#### EXCERPTED PASSAGE:
>>>
4.5 Cross-buying

Cross-selling is the most common technique companies use to increase the repeat purchase incidence, quantity, and revenues to companies. After companies have built a certain level of loyalty with existing customers, these customers are more likely to cross-buy from the company. Verhoef and Donkers [5] studied the effect of acquisition channels on cross-buying. The acquisition channels examined included mass media, direct marketing, the Internet, personal selling, intermediaries, and word of mouth. For customers who were retained, cross-buying was coded as a binary variable. These authors modeled cross-buying in a probit model and acquisition channels were included as dummy variables.

4.5.1 Empirical Example: Cross-buying

Another key question we want to answer with regard to customer retention is whether we can determine which customers have the highest likelihood of cross-buying in multiple categories. To do this we first need to know which current customers actually purchased in multiple categories when they made a purchase. In the dataset provided for this chapter we have a variable Crossbuy which identifies how many categories of products a customer purchased in a given time period. We also provide a set of drivers which are likely to help explain a customer's decision to cross-buy. At the end of this example you should be able to do the following:

1. Identify the drivers of customer cross-buying behavior.
2. Interpret the parameter estimates from the cross-buying model.
3. Predict whether a customer is likely to cross-buy or not.
4. Determine the predictive accuracy of the cross-buying model.

A B2C firm wants to understand which customers are most likely to cross-buy in a given time period. This is important to know since many studies have shown that customers who purchase across multiple categories are more likely to be more profitable than customers who purchase across fewer categories. A random sample of 500 customers from a single cohort was taken from the customer database. The information we need for our model includes the following list of variables:

Dependent variable
Crossbuy The number of product categories a customer purchased during a given quarter
Independent variables
Lag_Purchase 1 if the customer purchased in the previous quarter, 0 if no purchase occurred in the previous quarter
Lag_Crossbuy The number of product categories a customer purchased during the previous quarter
Avg_Order_Quantity The average dollar value of the purchases in all previous quarters
Ret_Expense Dollars spent on marketing efforts to try and retain that customer in the given quarter
Ret_Expense_SQ Square of dollars spent on marketing efforts to try and retain that customer in the given quarter
Gender 1 if the customer is male, 0 if the customer is female
Married 1 if the customer is married, 0 if the customer is not married
Income 1 if income < $30 000
2 if $30 001< income < $45 000
3 if $45 001 < income < $60 000
4 if $60 001 < income < $75 000
5 if $75 001 < income < $90 000
6 if income > $90 001
First_Purchase The value of the first purchase made by the customer in quarter 1
Loyalty 1 if the customer is a member of the loyalty program, 0 if not

In this case, we have a discrete dependent variable (Crossbuy) which tells us how many categories a customer purchased in a given quarter. In order to understand the likelihood of cross-buying behavior we need to transform this discrete variable into a binary variable. We do this by setting CB equal to 1 when Crossbuy > 1 and CB equal to 0 otherwise. We also have nine independent variables which we believe will be drivers of repurchase behavior.
<<<
#### WORK REQUEST:
List every acquisition channel that the text on cross-buying says was examined in the study by Verhoef and Donkers.

#### SUPPLIED MATERIAL:
>>>
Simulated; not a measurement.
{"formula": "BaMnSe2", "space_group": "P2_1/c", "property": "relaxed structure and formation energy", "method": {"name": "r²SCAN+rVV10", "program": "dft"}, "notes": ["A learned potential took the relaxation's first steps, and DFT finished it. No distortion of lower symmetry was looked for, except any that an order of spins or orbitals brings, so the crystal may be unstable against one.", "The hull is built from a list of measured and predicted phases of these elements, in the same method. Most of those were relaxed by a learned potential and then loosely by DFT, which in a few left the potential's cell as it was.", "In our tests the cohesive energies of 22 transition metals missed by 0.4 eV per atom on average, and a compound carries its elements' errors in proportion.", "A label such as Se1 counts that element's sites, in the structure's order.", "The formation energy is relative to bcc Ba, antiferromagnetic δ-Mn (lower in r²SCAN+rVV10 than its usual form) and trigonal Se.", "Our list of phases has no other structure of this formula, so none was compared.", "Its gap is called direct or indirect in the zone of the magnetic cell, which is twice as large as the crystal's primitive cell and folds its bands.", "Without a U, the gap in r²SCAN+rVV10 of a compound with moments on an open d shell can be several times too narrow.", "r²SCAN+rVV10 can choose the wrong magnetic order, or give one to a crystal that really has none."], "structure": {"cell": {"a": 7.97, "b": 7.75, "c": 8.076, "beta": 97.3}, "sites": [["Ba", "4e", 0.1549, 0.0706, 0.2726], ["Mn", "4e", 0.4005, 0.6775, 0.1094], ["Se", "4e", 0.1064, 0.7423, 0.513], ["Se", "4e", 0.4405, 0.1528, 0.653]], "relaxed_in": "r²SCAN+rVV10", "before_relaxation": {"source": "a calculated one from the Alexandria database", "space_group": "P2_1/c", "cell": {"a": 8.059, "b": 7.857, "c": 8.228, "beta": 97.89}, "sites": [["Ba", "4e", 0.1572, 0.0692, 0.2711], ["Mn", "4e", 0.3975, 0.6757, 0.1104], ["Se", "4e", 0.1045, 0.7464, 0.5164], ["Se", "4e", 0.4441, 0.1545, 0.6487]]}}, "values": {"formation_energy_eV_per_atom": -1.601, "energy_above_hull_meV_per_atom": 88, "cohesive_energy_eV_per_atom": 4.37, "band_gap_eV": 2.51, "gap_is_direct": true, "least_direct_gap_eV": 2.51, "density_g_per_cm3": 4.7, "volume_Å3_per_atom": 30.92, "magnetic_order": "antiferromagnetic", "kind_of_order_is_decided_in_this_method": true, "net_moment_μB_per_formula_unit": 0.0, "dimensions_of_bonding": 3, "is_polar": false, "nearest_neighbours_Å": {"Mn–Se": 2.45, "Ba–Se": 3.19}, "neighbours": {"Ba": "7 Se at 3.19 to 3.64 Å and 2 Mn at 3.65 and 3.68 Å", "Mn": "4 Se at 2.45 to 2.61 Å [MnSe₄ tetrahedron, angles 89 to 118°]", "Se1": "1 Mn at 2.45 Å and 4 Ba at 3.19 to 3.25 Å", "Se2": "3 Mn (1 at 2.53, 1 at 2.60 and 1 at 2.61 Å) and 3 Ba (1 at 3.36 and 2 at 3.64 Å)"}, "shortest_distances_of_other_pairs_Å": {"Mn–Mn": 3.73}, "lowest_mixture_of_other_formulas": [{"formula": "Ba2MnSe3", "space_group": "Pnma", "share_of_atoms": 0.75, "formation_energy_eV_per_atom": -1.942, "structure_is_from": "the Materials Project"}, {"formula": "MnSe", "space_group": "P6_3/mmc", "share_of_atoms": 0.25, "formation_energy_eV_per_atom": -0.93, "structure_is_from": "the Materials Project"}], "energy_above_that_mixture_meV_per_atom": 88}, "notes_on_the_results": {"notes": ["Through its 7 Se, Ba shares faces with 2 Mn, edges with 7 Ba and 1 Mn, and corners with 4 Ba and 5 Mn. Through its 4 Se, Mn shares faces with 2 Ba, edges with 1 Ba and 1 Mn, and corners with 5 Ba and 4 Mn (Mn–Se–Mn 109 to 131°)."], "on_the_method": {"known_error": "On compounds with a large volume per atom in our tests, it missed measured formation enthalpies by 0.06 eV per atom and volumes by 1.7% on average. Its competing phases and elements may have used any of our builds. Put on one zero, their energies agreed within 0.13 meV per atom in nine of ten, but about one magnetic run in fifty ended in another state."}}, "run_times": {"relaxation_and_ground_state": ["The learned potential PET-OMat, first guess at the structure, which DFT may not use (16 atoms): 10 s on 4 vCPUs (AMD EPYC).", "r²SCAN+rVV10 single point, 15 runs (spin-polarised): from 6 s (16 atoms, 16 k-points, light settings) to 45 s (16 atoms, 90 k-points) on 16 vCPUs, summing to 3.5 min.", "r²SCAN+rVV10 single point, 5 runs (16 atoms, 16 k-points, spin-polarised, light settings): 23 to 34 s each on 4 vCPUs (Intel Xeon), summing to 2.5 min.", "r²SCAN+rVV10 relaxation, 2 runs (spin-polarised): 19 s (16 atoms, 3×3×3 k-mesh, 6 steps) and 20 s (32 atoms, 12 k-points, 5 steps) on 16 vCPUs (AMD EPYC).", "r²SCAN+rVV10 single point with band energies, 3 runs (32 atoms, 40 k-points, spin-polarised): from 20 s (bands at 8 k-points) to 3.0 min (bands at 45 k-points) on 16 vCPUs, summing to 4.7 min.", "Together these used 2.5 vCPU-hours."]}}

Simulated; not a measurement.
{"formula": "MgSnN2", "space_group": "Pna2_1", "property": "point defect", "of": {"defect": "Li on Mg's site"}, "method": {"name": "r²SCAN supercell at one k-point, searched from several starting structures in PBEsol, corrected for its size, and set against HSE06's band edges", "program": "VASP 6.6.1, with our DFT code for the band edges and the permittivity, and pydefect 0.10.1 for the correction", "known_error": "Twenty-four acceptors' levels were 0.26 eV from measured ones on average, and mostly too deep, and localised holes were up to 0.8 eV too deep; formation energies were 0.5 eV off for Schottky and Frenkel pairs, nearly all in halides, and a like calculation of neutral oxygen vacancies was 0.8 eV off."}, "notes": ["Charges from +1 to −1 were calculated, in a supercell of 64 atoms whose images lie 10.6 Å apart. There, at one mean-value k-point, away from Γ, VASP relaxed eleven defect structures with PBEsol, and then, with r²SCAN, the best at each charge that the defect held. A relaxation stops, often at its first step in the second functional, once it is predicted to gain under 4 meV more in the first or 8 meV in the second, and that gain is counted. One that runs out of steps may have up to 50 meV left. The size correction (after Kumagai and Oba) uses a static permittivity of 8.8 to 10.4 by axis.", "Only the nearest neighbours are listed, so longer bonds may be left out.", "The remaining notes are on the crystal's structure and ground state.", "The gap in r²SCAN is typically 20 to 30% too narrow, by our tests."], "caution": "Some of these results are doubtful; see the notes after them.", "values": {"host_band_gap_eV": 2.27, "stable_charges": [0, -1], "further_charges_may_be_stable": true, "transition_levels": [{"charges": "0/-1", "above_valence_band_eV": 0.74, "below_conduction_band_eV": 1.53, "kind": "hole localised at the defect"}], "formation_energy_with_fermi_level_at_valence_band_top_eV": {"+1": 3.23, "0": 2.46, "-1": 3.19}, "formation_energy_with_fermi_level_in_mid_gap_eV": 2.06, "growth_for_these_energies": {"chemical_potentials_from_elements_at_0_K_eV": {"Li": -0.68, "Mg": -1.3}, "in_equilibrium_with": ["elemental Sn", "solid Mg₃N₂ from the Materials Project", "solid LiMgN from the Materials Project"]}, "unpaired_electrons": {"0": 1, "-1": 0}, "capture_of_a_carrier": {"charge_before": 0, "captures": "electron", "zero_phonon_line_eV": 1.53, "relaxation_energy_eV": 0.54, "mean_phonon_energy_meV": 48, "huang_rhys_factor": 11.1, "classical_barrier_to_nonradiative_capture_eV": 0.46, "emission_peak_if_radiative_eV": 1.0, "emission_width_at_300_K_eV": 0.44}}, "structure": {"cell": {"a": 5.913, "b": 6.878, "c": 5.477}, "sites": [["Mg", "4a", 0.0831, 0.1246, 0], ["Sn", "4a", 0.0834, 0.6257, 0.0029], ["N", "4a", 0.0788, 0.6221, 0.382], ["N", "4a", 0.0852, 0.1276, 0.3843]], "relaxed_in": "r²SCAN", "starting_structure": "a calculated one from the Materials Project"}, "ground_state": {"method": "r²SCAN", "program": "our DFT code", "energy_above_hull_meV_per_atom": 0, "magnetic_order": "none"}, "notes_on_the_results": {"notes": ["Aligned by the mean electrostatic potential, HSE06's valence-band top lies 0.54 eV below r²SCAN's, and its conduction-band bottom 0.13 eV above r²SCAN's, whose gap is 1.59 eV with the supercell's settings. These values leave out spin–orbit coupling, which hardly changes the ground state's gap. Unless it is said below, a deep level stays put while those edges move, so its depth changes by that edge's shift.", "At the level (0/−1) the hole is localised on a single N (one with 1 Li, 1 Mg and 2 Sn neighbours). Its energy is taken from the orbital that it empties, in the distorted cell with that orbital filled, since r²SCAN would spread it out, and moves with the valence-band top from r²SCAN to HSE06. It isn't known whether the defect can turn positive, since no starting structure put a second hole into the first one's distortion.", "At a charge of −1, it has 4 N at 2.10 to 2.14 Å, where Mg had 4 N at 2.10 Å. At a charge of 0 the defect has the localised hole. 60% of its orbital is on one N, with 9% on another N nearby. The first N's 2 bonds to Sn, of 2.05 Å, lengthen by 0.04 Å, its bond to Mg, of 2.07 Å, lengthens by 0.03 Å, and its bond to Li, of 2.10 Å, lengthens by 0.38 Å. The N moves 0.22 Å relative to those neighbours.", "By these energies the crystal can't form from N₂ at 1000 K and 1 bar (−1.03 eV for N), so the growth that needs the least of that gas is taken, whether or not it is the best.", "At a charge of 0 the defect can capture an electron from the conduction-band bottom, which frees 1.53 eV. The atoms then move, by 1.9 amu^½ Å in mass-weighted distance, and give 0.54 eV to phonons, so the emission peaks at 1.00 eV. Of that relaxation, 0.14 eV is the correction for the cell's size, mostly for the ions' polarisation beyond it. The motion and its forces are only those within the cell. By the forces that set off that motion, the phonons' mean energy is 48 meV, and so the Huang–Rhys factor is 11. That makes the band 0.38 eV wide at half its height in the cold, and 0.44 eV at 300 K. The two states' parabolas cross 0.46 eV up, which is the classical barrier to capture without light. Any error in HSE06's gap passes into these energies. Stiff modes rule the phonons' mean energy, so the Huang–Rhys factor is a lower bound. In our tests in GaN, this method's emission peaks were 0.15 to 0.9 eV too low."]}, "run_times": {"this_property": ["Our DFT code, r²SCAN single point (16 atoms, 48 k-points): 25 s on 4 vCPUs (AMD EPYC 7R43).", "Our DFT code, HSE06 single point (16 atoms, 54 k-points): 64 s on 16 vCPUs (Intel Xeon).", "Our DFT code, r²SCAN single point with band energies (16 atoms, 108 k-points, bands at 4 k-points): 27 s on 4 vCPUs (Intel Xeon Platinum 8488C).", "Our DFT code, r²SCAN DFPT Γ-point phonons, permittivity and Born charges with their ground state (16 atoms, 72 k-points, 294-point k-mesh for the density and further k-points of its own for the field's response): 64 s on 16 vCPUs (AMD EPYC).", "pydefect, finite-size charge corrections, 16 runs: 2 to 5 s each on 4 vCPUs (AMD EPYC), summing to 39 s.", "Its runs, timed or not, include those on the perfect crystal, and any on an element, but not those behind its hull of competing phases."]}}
<<<
>>>
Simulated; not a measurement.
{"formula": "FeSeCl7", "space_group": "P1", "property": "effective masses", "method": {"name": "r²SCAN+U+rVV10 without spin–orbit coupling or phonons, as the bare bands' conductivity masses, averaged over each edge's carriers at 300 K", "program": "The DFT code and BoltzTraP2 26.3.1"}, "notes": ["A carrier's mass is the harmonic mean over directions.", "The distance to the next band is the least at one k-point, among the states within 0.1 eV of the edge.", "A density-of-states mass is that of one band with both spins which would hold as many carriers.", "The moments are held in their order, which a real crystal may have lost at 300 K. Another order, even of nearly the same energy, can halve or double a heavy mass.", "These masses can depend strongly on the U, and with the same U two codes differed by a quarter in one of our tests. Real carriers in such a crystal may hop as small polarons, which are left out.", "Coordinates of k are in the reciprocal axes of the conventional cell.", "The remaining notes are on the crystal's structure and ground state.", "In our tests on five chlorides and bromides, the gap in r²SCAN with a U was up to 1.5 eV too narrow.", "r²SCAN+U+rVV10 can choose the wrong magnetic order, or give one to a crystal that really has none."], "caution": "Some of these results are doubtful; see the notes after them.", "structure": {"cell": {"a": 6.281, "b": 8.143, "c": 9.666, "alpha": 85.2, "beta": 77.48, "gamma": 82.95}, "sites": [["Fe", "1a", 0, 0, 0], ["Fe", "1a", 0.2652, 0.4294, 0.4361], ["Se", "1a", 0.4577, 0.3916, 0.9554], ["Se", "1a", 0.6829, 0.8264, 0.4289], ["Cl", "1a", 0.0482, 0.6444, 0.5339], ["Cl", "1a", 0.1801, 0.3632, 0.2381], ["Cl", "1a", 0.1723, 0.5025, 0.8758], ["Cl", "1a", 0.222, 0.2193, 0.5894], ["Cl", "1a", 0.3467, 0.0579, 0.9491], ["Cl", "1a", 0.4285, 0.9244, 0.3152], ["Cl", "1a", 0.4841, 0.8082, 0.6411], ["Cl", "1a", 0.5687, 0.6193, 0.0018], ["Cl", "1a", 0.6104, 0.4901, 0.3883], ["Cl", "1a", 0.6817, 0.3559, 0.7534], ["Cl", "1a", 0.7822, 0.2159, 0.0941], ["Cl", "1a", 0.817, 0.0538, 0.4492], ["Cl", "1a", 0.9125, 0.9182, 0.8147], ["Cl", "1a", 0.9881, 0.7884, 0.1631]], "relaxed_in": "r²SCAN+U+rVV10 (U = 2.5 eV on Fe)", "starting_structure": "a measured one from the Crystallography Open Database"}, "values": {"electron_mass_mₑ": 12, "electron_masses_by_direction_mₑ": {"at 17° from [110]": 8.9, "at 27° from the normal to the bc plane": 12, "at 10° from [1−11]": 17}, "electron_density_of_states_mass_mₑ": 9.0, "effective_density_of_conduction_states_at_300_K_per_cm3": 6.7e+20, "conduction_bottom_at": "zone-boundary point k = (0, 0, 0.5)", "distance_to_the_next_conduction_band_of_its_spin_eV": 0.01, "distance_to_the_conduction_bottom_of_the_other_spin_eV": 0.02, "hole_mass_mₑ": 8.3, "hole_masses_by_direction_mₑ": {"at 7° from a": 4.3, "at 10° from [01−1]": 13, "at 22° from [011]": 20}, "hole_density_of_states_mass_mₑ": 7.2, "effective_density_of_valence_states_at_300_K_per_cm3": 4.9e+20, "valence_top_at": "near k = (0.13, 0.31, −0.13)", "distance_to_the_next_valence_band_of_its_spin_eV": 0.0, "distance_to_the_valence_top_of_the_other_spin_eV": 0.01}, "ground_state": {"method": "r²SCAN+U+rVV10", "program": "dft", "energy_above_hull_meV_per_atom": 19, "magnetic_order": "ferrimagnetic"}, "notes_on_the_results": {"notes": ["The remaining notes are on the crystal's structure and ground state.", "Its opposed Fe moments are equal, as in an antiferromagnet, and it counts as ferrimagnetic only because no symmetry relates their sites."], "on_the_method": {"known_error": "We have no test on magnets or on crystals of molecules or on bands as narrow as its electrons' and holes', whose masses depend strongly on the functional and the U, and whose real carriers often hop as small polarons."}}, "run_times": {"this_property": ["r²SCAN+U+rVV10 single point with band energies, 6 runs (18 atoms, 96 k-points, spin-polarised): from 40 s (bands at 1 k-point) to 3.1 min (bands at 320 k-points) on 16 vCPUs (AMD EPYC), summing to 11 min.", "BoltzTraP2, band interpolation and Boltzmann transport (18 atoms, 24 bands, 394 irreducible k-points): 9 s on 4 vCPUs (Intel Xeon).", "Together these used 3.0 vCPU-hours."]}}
<<<
#### ANSWER SECTION:
- Mass media
- Direct marketing
- The Internet
- Personal selling
- Intermediaries
- Word of mouth